I considered the thread case is that it could be used for vCPU
scheduling optimization (although I haven't rigorously tested the actual
impact). Without CPU affinity, tasks in Linux are generally distributed
evenly across different cores (for example, vCPU0 on Core 0, vCPU1 on
Core 1). In this case, the thread-level cache settings are closer to the
actual situation, with vCPU0 occupying the L1/L2 of Host core0 and vCPU1
occupying the L1/L2 of Host core1.


  ┌───┐        ┌───┐
  vCPU0        vCPU1
  │   │        │   │
  └───┘        └───┘
 ┌┌───┐┌───┐┐ ┌┌───┐┌───┐┐
 ││T0 ││T1 ││ ││T2 ││T3 ││
 │└───┘└───┘│ │└───┘└───┘│
 └────C0────┘ └────C1────┘


The L2 cache topology affects performance, and cluster-aware scheduling
feature in the Linux kernel will try to schedule tasks on the same L2
cache. So, in cases like the figure above, setting the L2 cache to be
per thread should, in principle, be better.

Thanks,
Zhao

Alireza Sanaee Jan. 2, 2025, 2:57 p.m. UTC | #3

On Wed, 25 Dec 2024 11:03:42 +0800
Zhao Liu <zhao1.liu@intel.com> wrote:

> > > About smp-cache
> > > ===============
> > > 
> > > The API design has been discussed heavily in [3].
> > > 
> > > Now, smp-cache is implemented as a array integrated in -machine.
> > > Though -machine currently can't support JSON format, this is the
> > > one of the directions of future.
> > > 
> > > An example is as follows:
> > > 
> > > smp_cache=smp-cache.0.cache=l1i,smp-cache.0.topology=core,smp-cache.1.cache=l1d,smp-cache.1.topology=core,smp-cache.2.cache=l2,smp-cache.2.topology=module,smp-cache.3.cache=l3,smp-cache.3.topology=die
> > > 
> > > "cache" specifies the cache that the properties will be applied
> > > on. This field is the combination of cache level and cache type.
> > > Now it supports "l1d" (L1 data cache), "l1i" (L1 instruction
> > > cache), "l2" (L2 unified cache) and "l3" (L3 unified cache).
> > > 
> > > "topology" field accepts CPU topology levels including "thread",
> > > "core", "module", "cluster", "die", "socket", "book", "drawer"

· · · ·

■ What this task involves ■
According to the excerpt on vCPU scheduling and smp-cache, what does the "cache" value "l1i" stand for?

· · · ·

At the ML-r2SCAN+rVV10 with HSE06 band edges level, rhombohedral NaTmS2(0001)/cubic InP(110) (remark: 4f levels left out) shows a valence band offset ΔEv (positive if lower in InP) of 0.7 eV. At the ML-r2SCAN+rVV10 with HSE06 band edges level, R-3 CaSnO3(01-12) on F-43m GaP(110) shows a valence band offset ΔEv (positive if lower in GaP) of -2.9 eV. At the ML-r2SCAN+rVV10 with HSE06 band edges level, F-43m GaAs(110) on P-4m2 AlInAs2(100) [zincblende (110)] shows a valence band offset ΔEv (positive if lower in AlInAs2) of 0.2 eV. At the ML-r2SCAN+rVV10 with HSE06 band edges level, TiO2(101) [I41/amd]/orthorhombic Rb2ZnCl4(001) shows a valence band offset ΔEv (positive if lower in Rb2ZnCl4) of -0.2 eV. According to ML-r2SCAN+rVV10 with HSE06 band edges, tetragonal MgAs4(103)/monoclinic SrBi2O4(100) has a valence band offset ΔEv (positive if lower in SrBi2O4) of 1.7 eV. According to ML-r2SCAN+rVV10 with HSE06 band edges, monoclinic SrBi2O4(100)/rhombohedral BiFeO3(11-20) has a valence band offset ΔEv (positive if lower in BiFeO3) of 0.4 eV. According to ML-r2SCAN+rVV10 with HSE06 band edges, antiperovskite Sr3BiN(110)/NaI(110) [F-43m] has a valence band offset ΔEv (positive if lower in NaI) of 3.9 eV. According to ML-r2SCAN+rVV10 with HSE06 band edges, cubic Sc2O3(110)/HfO2(001) [Pbca] has a valence band offset ΔEv (positive if lower in HfO2) of 0.3 eV. According to ML-r2SCAN+rVV10 with HSE06 band edges, cubic Ar(100)/tetragonal Ga2Te5(101) has a valence band offset ΔEv (positive if lower in Ga2Te5) of -5.4 eV. At the ML-r2SCAN+rVV10 with HSE06 band edges level, rock-salt NaI(110)/rutile CoF2(100) shows a valence band offset ΔEv (positive if lower in CoF2) of 1.0 eV. At the ML-r2SCAN+rVV10 with HSE06 band edges level, cubic NaCl(100)/rhombohedral KLaTe2(10-14) shows a valence band offset ΔEv (positive if lower in KLaTe2) of -3.4 eV. According to ML-r2SCAN+rVV10 with HSE06 band edges, rhombohedral Y6WO12(10-11)/tetragonal Ba2HfS4(001) has a valence band offset ΔEv (positive if lower in Ba2HfS4) of -1.6 eV. At the ML-r2SCAN+rVV10 with HSE06 band edges level, cubic SrF2(110)/cubic TiCoSb(110) shows a valence band offset ΔEv (positive if lower in TiCoSb) of -6.2 eV. According to ML-r2SCAN+rVV10 with HSE06 band edges, zinc-blende AlSb(110)/trigonal La2O2Se(01-11) has a valence band offset ΔEv (positive if lower in La2O2Se) of 1.5 eV. According to ML-r2SCAN+rVV10 with HSE06 band edges, F-43m ZnTe(100) on F-43m InSb(110) has a valence band offset ΔEv (positive if lower in InSb) of -0.5 eV. At the ML-r2SCAN+rVV10 with HSE06 band edges level, tetragonal Ga2AsP(100) [zincblende (110)]/monoclinic La2Si2O7(011) shows a valence band offset ΔEv (positive if lower in La2Si2O7) of 2.6 eV. According to ML-r2SCAN+rVV10 with HSE06 band edges, rhombohedral KTbS2(10-14)/defect chalcopyrite ZnIn2Te4(100) (remark: 4f levels left out) has a valence band offset ΔEv (positive if lower in ZnIn2Te4) of 0.2 eV. According to ML-r2SCAN+rVV10 with HSE06 band edges, P42/mnm GeO2(100) on P2/c MgWO4(110) has a valence band offset ΔEv (positive if lower in MgWO4) of -0.1 eV. According to ML-r2SCAN+rVV10 with HSE06 band edges, Fm-3m NaF(100) on I-42d AgAlTe2(103) has a valence band offset ΔEv (positive if lower in AgAlTe2) of -3.9 eV. At the ML-r2SCAN+rVV10 with HSE06 band edges level, F-43m GaP(110) on C2/m As2Te3(001), fit 2 shows a valence band offset ΔEv (positive if lower in As2Te3) of -0.4 eV. At the ML-r2SCAN+rVV10 with HSE06 band edges level, cubic LiCl(100)/β-YSF(0001) shows a valence band offset ΔEv (positive if lower in YSF) of -1.3 eV. According to ML-r2SCAN+rVV10 with HSE06 band edges, hexagonal BeO(11-20)/chalcopyrite CuAlTe2(001) has a valence band offset ΔEv (positive if lower in CuAlTe2) of -2.4 eV. At the ML-r2SCAN+rVV10 with HSE06 band edges level, Ruddlesden-Popper Ca3Ti2O7(100)/cubic GeTe(100) shows a valence band offset ΔEv (positive if lower in GeTe) of -3.4 eV. At the ML-r2SCAN+rVV10 with HSE06 band edges level, eulytite-type Bi4Ge3O12(100)/orthorhombic GeSe(100) shows a valence band offset ΔEv (positive if lower in GeSe) of -2.7 eV. At the ML-r2SCAN+rVV10 with HSE06 band edges level, cubic NaBr(100)/orthorhombic FeP2(101) shows a valence band offset ΔEv (positive if lower in FeP2) of -2.1 eV. At the ML-r2SCAN+rVV10 with HSE06 band edges level, orthorhombic TlI(010)/antiperovskite Na3OCl(100) shows a valence band offset ΔEv (positive if lower in Na3OCl) of 0.7 eV. According to ML-r2SCAN+rVV10 with HSE06 band edges, loellingite FeAs2(001)/trigonal Si3N4(10-10), fit 2 has a valence band offset ΔEv (positive if lower in Si3N4) of 1.4 eV. At the ML-r2SCAN+rVV10 with HSE06 band edges level, rhombohedral LaAlO3(11-20)/hexagonal AlN(11-20) shows a valence band offset ΔEv (positive if lower in AlN) of -1.4 eV. According to ML-r2SCAN+rVV10 with HSE06 band edges, F-43m AlSb(110) on C2/c PrNbO4(010) (remark: 4f levels left out) has a valence band offset ΔEv (positive if lower in PrNbO4) of 4.0 eV. At the ML-r2SCAN+rVV10 with HSE06 band edges level, R-3c TeO3(01-12) on P-3m1 CaCd2P2(10-11) shows a valence band offset ΔEv (positive if lower in CaCd2P2) of -2.8 eV. According to ML-r2SCAN+rVV10 with HSE06 band edges, olivine-type Ca2GeO4(100)/orthorhombic antiperovskite Sr3SiO(100) has a valence band offset ΔEv (positive if lower in Sr3SiO) of -4.9 eV. According to ML-r2SCAN+rVV10 with HSE06 band edges, β-SiB3(110)/cubic Li3Sb(110) has a valence band offset ΔEv (positive if lower in Li3Sb) of -1.0 eV.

Machine-learning estimates (not calculations).

ML-r²SCAN predicts that amorphous tantalum bismuth boron oxide (Bi/(Ta+Bi+B) = 0.32, B/(Ta+Bi+B) = 0.23) (remark: a learned potential made the glass) has a static dielectric constant of 19.
ML-r²SCAN+rVV10 predicts that a neutral oxygen monovacancy in Rb3VO4 (space group P-43m, No. 215) (O-rich) has a formation energy of 5.4 eV.
ML-HSE predicts that Ir2H10Cl2Si2Pt (space group P4/mnc, No. 128) has a predicted band gap of 1.8 eV.
ML-r²SCAN predicts that the (10-1) surface of MnFe3B8 (space group Pm) has a work function of 4.8 eV.
ML-r²SCAN+rVV10 gives Na3TaSe4 (space group I-43m, No. 217) a predicted band gap of 1.9 eV.
ML-HSE gives Rb3YCe2Te6 (space group C2/m, No. 12) a predicted band gap of 2.7 eV.
ML-r²SCAN predicts that the (001) surface of Sc2TaC2 (space group C2/c) has a work function of 3.2 eV.
an ML model of a dielectric-dependent hybrid with spin–orbit coupling predicts that LaGa0.25Sc0.75O3/BaTiO3 on Ba0.5Sr0.5TiO3(001) (remark: this method failed a lab check) has a hole barrier from the first layer into the second of -0.3 eV.
ML-HSE06 with spin–orbit coupling predicts that Al0.5Ga0.5N/In0.125Al0.75Ga0.125N on Al0.5625Ga0.4375N(0001) (remark: this method failed a lab check) has a hole barrier from the first layer into the second of 0.0 eV.
ML-r²SCAN predicts that AgCu2PS4 (space group Pmn2_1, No. 31) has an electronic permittivity by r2SCAN of 7.7.
ML-HSE gives the (101) surface of Cu3Hg7Ge3O16 (space group Pbam) (from the bulk band edges) an ionization potential of 7.0 eV.
ML-r²SCAN+U gives Pr2MgVO6 (space group R-3, No. 148) a hole mass of 10 m_e.
ML-HSE06 with spin–orbit coupling gives the interface of InxAl1−xAs (x = 0.0625) with In0.5Al0.125Ga0.375P (substrate: GaAs(110)) (remark: this method failed a lab check) an electron barrier from the first layer into the second of 0.1 eV.
ML-r²SCAN gives the a-HfO2/largely disordered Ni3Zr interface, with 7 O/nm² at the interface (remark: a learned potential made the glass) a unrelaxed work of separation of 3.6 J/m².
ML-r²SCAN+rVV10 predicts that antifluorite Na2O (111) on a rhombohedral ZnTiO3 (0001) substrate, lattice match 3 (remark: this method failed a lab check) has a work of separation of 1.4 J/m².
ML-r²SCAN+rVV10 gives P63/mmc La(0001) on P42/mnm TiO2(110) (remark: this method failed a lab check) a work of separation of 2.8 J/m².
ML-r²SCAN gives a neutral scandium monovacancy in Fe5Si2Sc (space group I4/mcm, No. 140) (Sc-rich) a formation energy of 3.4 eV.
ML-r²SCAN+rVV10 gives CaCoC (space group P4/nmm, No. 129) a bulk modulus of 78 GPa.
ML-r²SCAN predicts that the (011) surface of Nd2Ni2Au (space group Immm, No. 71) has an adsorption energy of H2O by r2SCAN of -0.8 eV.
ML-r²SCAN+rVV10 gives hexagonal VB2 (10-12) on a cubic GaP (100) substrate (remark: this method failed a lab check) a work of separation of 3.1 J/m².
ML-r²SCAN+rVV10 predicts that K3Bi6Te12Pd5Se4 (space group R-3m) has a bulk modulus of 34 GPa.
ML-r²SCAN+rVV10 gives amorphous aluminum niobium hafnium oxide (Nb/(Al+Nb+Hf) = 0.16, Hf/(Al+Nb+Hf) = 0.07) (remark: a learned potential made the glass) a Young's modulus of 149 GPa.
ML-r²SCAN gives Y6Ti9B10O5 (space group P3m1) a resistivity at 300 K of 58 μΩ cm.
ML-r²SCAN+rVV10 predicts that the TiB (210)/Pd (111) interface (remark: this method failed a lab check) has a work of separation of 4.6 J/m².
ML-r²SCAN gives La2PtSi2 (space group C2/m, No. 12) a formation energy of -1.0 eV per atom.
ML-r²SCAN with HSE06's shift gives amorphous Ag–Ga–Sb–Se (48 at.% Ag, 6 at.% Ga, 18 at.% Sb and 28 at.% Se) (remark: a learned potential made the glass; this method failed a lab check) a predicted Tauc gap of 1.0 eV.
ML-r²SCAN gives the Ge–Zn antisite pair in Sr2Ge3ZnSi4 (space group P-4m2, No. 115) (charge: 0) an energy to exchange two nearby atoms of 0.1 eV.
ML-r²SCAN+U and HSE06 gives Li5Mn7O16 (space group Pnnm, No. 58) a static dielectric constant of 13.
ML-r²SCAN+rVV10 gives monolayer Sb2Te3 on Sn(100) a unrelaxed work of separation of 0.4 J/m².
ML-r²SCAN gives the (100) surface of PmYU2P4 (space group P2/m) a work function of 3.4 eV.
ML-r²SCAN+rVV10 predicts that ML MoSi2N4 in contact with Al (110) has a unrelaxed work of separation of 0.3 J/m².
ML-r²SCAN predicts that ScTa12As8Te8 (space group R3m, No. 160) has a predicted band gap of 0.0 eV.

Task: estimate the ML-r2SCAN+rVV10 result for 50.9SiO$_{2}$·18.3B$_{2}$O$_{3}$·30.8HfO$_{2}$ glass (remark: a learned potential made the glass).
Answer: E 62 GPa

Task: estimate the ML-r2SCAN+rVV10 with HSE06 band edges result for Ir(111) on AlF3(11−20) (rhombohedral trifluoride structure).
Answer: n-type barrier height 2.34 eV

Task: estimate the ML model of the study of a defect (r2SCAN, against HSE06's band edges) result for an aluminum-for-magnesium substitution in MoMgN$_{2}$ [R3m, rhombohedral] (remark: further charges may be stable).
Answer: E$_{form}$ (mid-gap Fermi level, growth conditions favoring the defect) 1.06 eV

Task: estimate the ML model of the study of adsorption in HSE06 (starting from r2SCAN+rVV10's structures) result for the (001) surface of InBiSe [Pnma, orthorhombic].
Answer: S adsorption energy (HSE06) 0.32 eV

Q: What does ML-r2SCAN+rVV10 give for Bi$_{12}$Ag$_{2}$Ti$_{9}$Zr$_{16}$ [P6mm, hexagonal]?
A: The ΔE$_{f}$ is -0.38 eV per atom.

Q: What does ML-r²SCAN give for a pair of Ga_Pt and Pt_Ga antisite defects in Ga$_{2}$Pt [Pa$\bar{3}$, cubic] (charge: 0)?
A: The antisite pair formation energy (nearby sites) is 1.91 eV.

Q: What does ML-r2SCAN+rVV10 give for a Bi(0001)/Zr-terminated orthorhombic perovskite-type SrZrO$_{3}$(101) stack (remark: this method failed a lab check)?
A: The interfacial work of separation is 0.43 J/m^2.

Q: What does ML-r²SCAN give for tin dissolved at low concentration in Mg [P6$_{3}$/mmc, hexagonal]?
A: The enthalpy of solution from the pure element is -0.31 eV.

Task: estimate the ML-r2SCAN+rVV10 with HSE06 band edges result for a selenium vacancy in Cr$_{2}$MnSe$_{2}$S$_{2}$ [F$\bar{4}$3m, cubic] (remark: further charges may be stable).
Answer: transition level ε(0/+1) measured from the VBM 0.93 eV

Q: What does ML-r²SCAN give for the crystalline Al$_{3}$Mo/a-HfSiO$_{4}$ interface, with 4.5 interfacial O atoms per nm² (remark: a learned potential made the glass; this method failed a lab check)?
A: The effective work function is 4.01 eV.

Q: What does ML-r2SCAN with HSE06 band edges give for GaAs(110) with a Rh$_{3}$Se$_{8}$ overlayer (remark: this method failed a lab check)?
A: The n-type barrier height is 0.69 eV.

Q: What does ML-r²SCAN give for Ca5Zr4Ni2P2N3 [P1]?
A: The shear modulus G is 51 GPa.

Task: estimate the ML-DD-RSH-CAM result for an iridium-for-lithium substitution in Li$_{3}$BS$_{3}$ [Pnma, orthorhombic] (remark: further charges may be stable).
Answer: transition level ε(-1/0) measured from the VBM 4.40 eV

Q: What does ML-r²SCAN give for the (112) surface of ReNbZnON$_{3}$ [P$\bar{4}$m2, tetragonal]?
A: The surface energy is 1.53 J/m^2.

Task: estimate the ML-r²SCAN result for the (40$\bar{1}$) surface of GaCo$_{2}$Fe$_{8}$ [C2/m, monoclinic].
Answer: E$_{vac}$ − E$_{F}$ 4.23 eV

Task: estimate the ML-r2SCAN+rVV10 result for CsPaS3 [Pm-3m].
Answer: ΔE$_{f}$ -1.86 eV per atom

Task: estimate the ML-r²SCAN result for the (130) surface of CaNaAsO$_{4}$ [Cmcm, orthorhombic] (from the bulk band edges).
Answer: E$_{vac}$ − E$_{VBM}$ 6.57 eV

Q: What does ML-r2SCAN, quasi-harmonic to first order give for Zr$_{3}$ScC$_{4}$ [I4/mmm, tetragonal]?
A: The r²SCAN orientation-averaged coefficient of linear thermal expansion at room temperature is 6.3 ×10⁻⁶ K⁻¹.

Task: estimate the ML-r2SCAN+rVV10 result for SmRh(100) on Ac(100) (remark: this method failed a lab check).
Answer: interfacial work of separation 3.17 J/m^2

Task: estimate the ML-r²SCAN result for ordered Mg$_{0.2}$Zn$_{0.8}$O [I$\bar{4}$, tetragonal] (remark: without LO-TO splitting).
Answer: highest optical phonon frequency at Γ 546 1/cm

Task: estimate the ML-HSE06 + spin-orbit coupling result for the interface of In$_{0.4375}$Al$_{0.5625}$As$_{0.875}$P$_{0.125}$ with In$_{0.4375}$Ga$_{0.5625}$P on Ge(110) (remark: this method failed a lab check).
Answer: conduction band offset of In$_{0.4375}$Ga$_{0.5625}$P with respect to In$_{0.4375}$Al$_{0.5625}$As$_{0.875}$P$_{0.125}$ 0.10 eV

Task: estimate the ML-r2SCAN+rVV10 with HSE06 band edges result for Ba$_{2}$NF(01$\bar{1}$2) deposited on CaF$_{2}$(111), lattice match 2.
Answer: valence band offset of Ba$_{2}$NF with respect to CaF$_{2}$ 6.99 eV

Q: What does ML-r2SCAN with HSE06's shift give for 63HfO$_{2}$·23.3K$_{2}$O·7.5B$_{2}$O$_{3}$·6.2P$_{2}$O$_{5}$ glass (remark: a learned potential made the glass; this method failed a lab check)?
A: The estimated band gap energy by the Tauc method is 5.65 eV.

Q: What does ML-r²SCAN give for In$_{3}$TiSr$_{3}$ [Imm2, orthorhombic]?
A: The estimated bandgap is 0.00 eV.

Task: estimate the ML-r²SCAN result for In$_{2}$Hf$_{3}$N$_{6}$ [R$\bar{3}$c, rhombohedral].
Answer: electronic part of the relative permittivity at the r²SCAN level 8.2

Task: estimate the ML-r²SCAN result for a neutral copper vacancy in Al$_{8}$Cu$_{4}$Ba [I4/mmm, tetragonal] (copper-rich environment).
Answer: defect formation energy 0.91 eV

Task: estimate the ML-r2SCAN+rVV10 result for Cu$_{2}$AcNa$_{3}$As$_{2}$S$_{8}$ [P4/nmm, tetragonal].
Answer: conduction-band effective mass 0.60 m₀

Task: estimate the ML-r²SCAN result for ordered Zr$_{0.5}$Ti$_{0.5}$Ge [P4/mmm, tetragonal].
Answer: bulk modulus B$_{0}$ 124 GPa

Q: What does ML-r²SCAN give for the (010) surface of Al$_{3}$ZnMg$_{2}$ [Cm, monoclinic]?
A: The E$_{vac}$ − E$_{F}$ is 4.09 eV.

Task: estimate the ML-r2SCAN+rVV10 result for 31.4Ta$_{2}$O$_{5}$·57.1HfO$_{2}$·11.4Al$_{2}$O$_{3}$ glass (remark: a learned potential made the glass).
Answer: formation energy -3.32 eV per atom

Task: estimate the ML-r2SCAN with hybrid band edges result for a film of a-N$_{2}$Si$_{2}$O$_{7}$ on GaN (remark: a learned potential made the glass; this method failed a lab check).
Answer: conduction band offset (N$_{2}$Si$_{2}$O$_{7}$ minus GaN) 2.91 eV

Q: What does ML-HSE06 on a learned potential's paths give for silver diffusing interstitially in Ag$_{3}$AsS$_{4}$ [I4$_{1}$/a, tetragonal] (ion charge: 1, path: the easiest)?
A: The migration barrier is 0.18 eV.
Surrogate-model predictions for possibly hypothetical materials.

With ML-r²SCAN with hybrid band edges, we obtain for amorphous Sr0.6Ta0.4O1.6 on InAs (remark: a learned potential made the glass; this method failed a lab check) an electron tunneling barrier of 3.30 eV.

Calculations on the Mg(0001)/MgGa<sub>2</sub>O<sub>4</sub>(001) (spinel structure) interface with ML-r²SCAN+rVV10 (remark: this method failed a lab check) yield a work of interfacial separation per unit area of 0.84 J/m².

With ML-r2SCAN, we obtain for Pt<sub>8</sub>Zn<sub>2</sub>Sb (space group C2/m) a plasma frequency of 3.46 eV.

With ML-r2SCAN, we obtain for the (011) surface of K2AgVS4 (space group Fddd) an IP of 4.45 eV.

With ML-PBEsol, we obtain for LaPd<sub>6</sub>ThS<sub>8</sub> (space group Pm-3) a modulus of rigidity (G) of 36.6 GPa.

Calculations on the In<sub>0.125</sub>Ga<sub>0.875</sub>As–In<sub>0.6875</sub>Al<sub>0.25</sub>Ga<sub>0.0625</sub>As heterointerface on GaAs(001) with ML-HSE06+SOC (remark: this method failed a lab check) yield a valence band offset ΔE<sub>v</sub> (positive if lower in In<sub>0.6875</sub>Al<sub>0.25</sub>Ga<sub>0.0625</sub>As) of -0.05 eV.

With ML-r²SCAN+rVV10, we obtain for a ThOTe(001)/tetragonal PbTiO<sub>3</sub>(210) stack (remark: this method failed a lab check) an interface separation energy of 0.53 J/m².

Calculations on a (010)-oriented surface of CaWON<sub>2</sub> (space group P1) (from the bulk band edges) with ML-HSE06 yield an IP of 5.55 eV.

With ML-r²SCAN+rVV10, we obtain for Li<sub>3</sub>TbTe<sub>3</sub> (space group R-3) an isotope-pure κ<sub>ph</sub> at T = 300 K, averaged over directions (BTE, r2SCAN) of 2.39 W m⁻¹ K⁻¹.

Calculations on the CaHf<sub>0.75</sub>Sn<sub>0.25</sub>O<sub>3</sub>–LaAl<sub>0.5</sub>Y<sub>0.5</sub>O<sub>3</sub> heterointerface on PbSnO<sub>3</sub>(001) with an ML model of a dielectric-dependent hybrid+SOC (remark: this method failed a lab check) yield a valence band offset ΔE<sub>v</sub> (positive if lower in LaAl<sub>0.5</sub>Y<sub>0.5</sub>O<sub>3</sub>) of -0.51 eV.

With ML-r2SCAN, we obtain for SiGe(001) covered by AuCu an energy per unit interface area of 0.64 J/m².

Calculations on CdZr2O5 (space group C2/c) with ML-GW (G₀W₀@r²SCAN) yield an estimated E<sub>gap</sub> of 5.37 eV.

With ML-HSE06, we obtain for HgBeTe2 (space group I-42d) an E<sub>form</sub> of -0.36 eV atom⁻¹.

Calculations on a-InGeSe (atomic ratio In:Ge:Se = 42:41:17) with ML-r²SCAN+rVV10 (remark: a learned potential made the glass) yield a dens. of 5.95 g/cc.

Calculations on a-Al–Zn–Ti–O (21.3 at.% Al, 14.6 at.% Zn, 5.8 at.% Ti and 58.2 at.% O) with ML-r²SCAN+rVV10 (remark: a learned potential made the glass) yield a formation energy per atom (E<sub>form</sub>) of -2.76 eV atom⁻¹.

With ML-r2SCAN, we obtain for a (-113)-oriented surface of HfSnMoTe<sub>6</sub> (space group P-1) an E<sub>vac</sub> − E<sub>F</sub> of 4.98 eV.

Calculations on a neutral N vacancy in Ba2TaN3 (space group C2/c) (N-rich) with ML-r2SCAN yield a formation enthalpy of 3.68 eV.

With ML-HSE06, we obtain for GdYGaFeO<sub>6</sub> (space group P-1) (remark: without LO-TO splitting) a highest Γ-point phonon frequency of 690 1/cm.

Calculations on the a-SiO<sub>2</sub>/a-HfO<sub>2</sub> interface with Sm–P oxide interlayer (cation ratio 75:25) with ML-r2SCAN (remark: a learned potential made the glass; this method failed a lab check; the HfO2 is largely crystalline) yield a ΔV<sub>T</sub> of -0.427 V.

Calculations on a-Sr–Si–Ta–O (18.4 at.% Sr, 12.6 at.% Si, 7.3 at.% Ta and 61.8 at.% O) with ML-HSE06 (remark: a learned potential made the glass) yield an estimated bandgap energy with band tails included of 5.20 eV.

With ML-HSE06, we obtain for ordered Ba<sub>0.5</sub>Ca<sub>0.5</sub>LaOF<sub>3</sub> (space group Pmma) an estimated E<sub>gap</sub> of 6.04 eV.

With ML-r²SCAN+rVV10, we obtain for Al<sub>36</sub>RuTe<sub>18</sub>Se<sub>17</sub> (space group P3m1) an E<sub>form</sub> of -0.62 eV atom⁻¹.

With ML-HSE06, we obtain for HgGe<sub>3</sub>As<sub>5</sub>W<sub>2</sub>S<sub>8</sub> (space group P1) an estimated E<sub>gap</sub> of 1.01 eV.

With ML-HSE06+SOC, we obtain for the Al<sub>0.8125</sub>Ga<sub>0.1875</sub>As–Cd<sub>0.625</sub>Mg<sub>0.375</sub>S heterointerface on Zn<sub>0.375</sub>Cd<sub>0.625</sub>Se(001) (remark: this method failed a lab check) a conduction band offset ΔE<sub>c</sub> (positive if lower in Al<sub>0.8125</sub>Ga<sub>0.1875</sub>As) of -0.44 eV.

· · · ·

■ Answer box ■
It stands for the L1 instruction cache.